**Text block:**
⟨

Jose Ildefonso Camargo Tolosa wrote:
On Wed, Apr 20, 2011 at 4:18 PM, Howard Chuhyc@symas.com wrote:
Jose Ildefonso Camargo Tolosa wrote:
On Wed, Apr 20, 2011 at 2:53 PM, Howard Chuhyc@symas.com wrote:
The tree of files is not meant for you to ever look at or modify directly. Just use slapcat or ldapsearch. If you know anything about LDAP at all this is MUCH easier than editing flat text files, since you can use any LDAP tool (commandline or GUI) to do all the administration.
I don't find complex to directly modify the files, actually, I find it easier than having to write a ldif modification script every time I need to apply a change! I just go ahead and edit the corresponding ldif file on slapd.d
You are editing the backing store of a slapd internal database. If slapd is running while you're doing this, you will probably corrupt the database. Even if slapd is not running, you'll probably corrupt the database.
Ok, I'll fall for this: how in the world can I corrupt a text (ldif) file? I have done that for quite some time, and I have never had a single issue with it. Off course, I need to restart slapd to make it use my changes, but it is not big deal on my environment (for other environments, you can use ldapmodify (or similar) and make changes on the fly).

⟩

**Aim of the exercise:**
Using the slapd discussion, answer these questions briefly.
(a) Which two tools are named right after the statement that the tree of files is not meant to be looked at or modified directly?
(b) At what time on Wed, Apr 20, 2011 was the earlier of the two dated messages written?
(c) What has to be done to slapd to make it use the changes made to the ldif file?

**Available data:**

⟨

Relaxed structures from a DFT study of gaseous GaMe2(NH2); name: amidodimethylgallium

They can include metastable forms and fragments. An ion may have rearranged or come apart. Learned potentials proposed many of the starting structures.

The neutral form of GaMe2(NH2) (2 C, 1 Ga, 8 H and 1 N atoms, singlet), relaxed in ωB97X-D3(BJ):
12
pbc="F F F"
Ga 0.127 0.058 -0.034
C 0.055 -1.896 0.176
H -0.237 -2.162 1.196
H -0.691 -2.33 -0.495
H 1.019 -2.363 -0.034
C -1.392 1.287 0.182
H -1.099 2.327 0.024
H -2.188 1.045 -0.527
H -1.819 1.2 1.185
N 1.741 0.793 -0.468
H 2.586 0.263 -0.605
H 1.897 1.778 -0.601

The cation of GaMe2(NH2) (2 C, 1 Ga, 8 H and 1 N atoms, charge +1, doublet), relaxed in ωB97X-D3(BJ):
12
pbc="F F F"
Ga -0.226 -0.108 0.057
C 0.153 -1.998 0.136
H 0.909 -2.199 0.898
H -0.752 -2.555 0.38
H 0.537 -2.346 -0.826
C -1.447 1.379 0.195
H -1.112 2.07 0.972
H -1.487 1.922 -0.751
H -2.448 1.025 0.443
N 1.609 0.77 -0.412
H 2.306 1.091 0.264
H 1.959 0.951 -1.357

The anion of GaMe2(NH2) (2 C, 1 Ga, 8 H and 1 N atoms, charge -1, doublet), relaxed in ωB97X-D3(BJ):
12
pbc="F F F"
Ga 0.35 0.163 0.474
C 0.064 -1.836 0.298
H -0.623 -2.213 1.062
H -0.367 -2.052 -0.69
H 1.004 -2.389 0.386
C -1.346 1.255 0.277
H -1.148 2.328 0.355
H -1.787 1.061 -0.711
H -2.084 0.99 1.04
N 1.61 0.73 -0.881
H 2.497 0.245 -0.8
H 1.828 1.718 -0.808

⟩

**Exercise response:**
(a) slapcat and ldapsearch
(b) 2:53 PM
(c) It has to be restarted.